I posted on the use of Tor before
- Use privoxy and Tor for increased anonymity;
- Recursive curl with Tor on Apple OSX;
- Nmap scan through TOR
The setup
Goal
The basic goal was to
- Setup a web page on a web server.
- Retrieve that web page through a Tor proxy connection.
- Obtain a new IP through Tor (basically getting a new identity).
- Retrieving the same HTML file.
- Then comparing the output.
Proxy and Tor setup
For this test I used my previously described setup with Privoxy and Tor on an Ubuntu system.
Test web page
The test web page was stored on a cloud hosted machine. I included some content that would make it more enticing for an intruder to look at the content. The page contained
- meta data from Bank of America, Banco Bradesco and BNP Paribas Fortis;
- a login form from Bank of America and Banco Bradesco;
- some keywords referring to adult content
Retrieve the web page
I then wrote a short bash script that restarts the Tor service (getting a new IP, there are better ways to accomplish this but it worked), sleeps a while (to make sure the Tor tunnel is started) and then retrieves the page. I used a fake user agent for more cloaking. Once the web page was retrieved I used curl to obtain the IP address of the Tor node.

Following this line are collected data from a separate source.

AlO₄P in P2₁, No. 4 by MACE-MPA-0 (machine-learned potential) -> enthalpy of formation -2.84 eV per atom; vs measured: AlO4P (P3221): formation enthalpy -1734 kJ/mol (298.15 K, HF solution calorimetry of Juza et al.)
PbS₂Sn in R3̄m, No. 166 by MS2 (remark: doubtful: it includes the strain energy of another functional's geometry) -> enthalpy of formation -0.46 eV per atom
NaBaBi in P-62m by DFT-PBEsol -> enthalpy of formation -0.80 eV per atom
Fe₂Ga₄Ge₄MoW in I4̄2m, No. 121 by AM05 (remark: doubtful: it includes the strain energy of another functional's geometry) -> enthalpy of formation -0.02 eV per atom
Ge2Sb4SeTe7 in Cm, sheet, 1 layer by PET-MAD-S 1.6 (machine-learned potential) (remark: doubtful: it includes the strain energy of another functional's geometry) -> enthalpy of formation -0.10 eV per atom
GeN₈Si₂SnZn₄ in P1, No. 1 by PBE+D3 -> enthalpy of formation -0.58 eV per atom
KRbCu2Cl3Br3 in Cm by DFT-PBEsol -> enthalpy of formation -1.07 eV per atom
rocksalt SbSc by DFT (LDA) -> enthalpy of formation -1.03 eV per atom; vs measured: formation enthalpy -224 kJ/mol (298 K, direct synthesis calorimetry)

This last step basically gives away that this is “unusual” internet-behavior (normally you do not use curl to get a web page). But because the HTML content was already downloaded I did not really care about this.
#!/bin/bash export http_proxy="http://127.0.0.1:8118" for (( ; ; )) do sudo /etc/init.d/tor restart sleep 15 FNAME=`hexdump -n 16 -v -e '/1 "%02X"' /dev/urandom` wget -a torget.log --inet4-only --no-cache --user-agent="Mozilla/5.0 (Windows NT 6.1; WOW64; rv:42.0) Gecko/20100101 Firefox/42.0" -O $FNAME http://REDACTED/mytrpt.html curl -s http://ifcfg.me |cut -d " " -f 5 > $FNAME.ip sleep 3 done
The above resulted for every retrieval in two files : one file containing the HTML and one file (ending in .ip) containing the IP address.
I had this script run for a couple of hours and then had a look at the results.
Analyze the results
Scripting the hash
I wrote a second bash script to analyze the retrieved files. It removed all files with no content (size 0, this can be the result of for example an unavailable exit node), calculated the MD5 hash and then looked at how many unique MD5 hashes occurred.
#!/bin/bash echo "Delete HTML files that return empty" EMPTYFILES=$(ls -l | grep " 0 Dec" |grep -v .ip| awk '{print $9}') for F in $EMPTYFILES do rm $F rm $F.ip done echo "Delete HTML files that have no IP (curl-error?)" EMPTYFILES=$(ls -l | grep " 0 Dec" |grep .ip| awk '{print $9}'| cut -d \. -f 1) for F in $EMPTYFILES do rm $F rm $F.ip done # Can do md5sum for a dir but more difficult to get only md5 on HTMLfiles echo > md5sum.log HTMLFILES=$(ls -l | grep -v .ip | grep -v .sh | grep -v .log | awk '{print $9}') echo "Running MD5" for f in $HTMLFILES do md5=`md5sum $f | awk '{print $1}'` echo $md5 >> md5sum.log done echo "Counting elements" cat md5sum.log | grep . | wc -l echo "Unique elements" cat md5sum.log | grep . | sort | uniq | wc -l echo "->" cat md5sum.log | grep . | sort | uniq
Results
In total the HTML page was completely (meaning not empty) returned for a total of 1568 times. The resulting md5sum.log file had 1 unique entry.
Counting elements 1568 Unique elements 1 -> bda6944a104b0854b7c15a1906d7fdd5
Because all of the returned HTML content was identical the conclusion is that, at least for a basic HTML page, the Tor exit nodes do not alter the returned content.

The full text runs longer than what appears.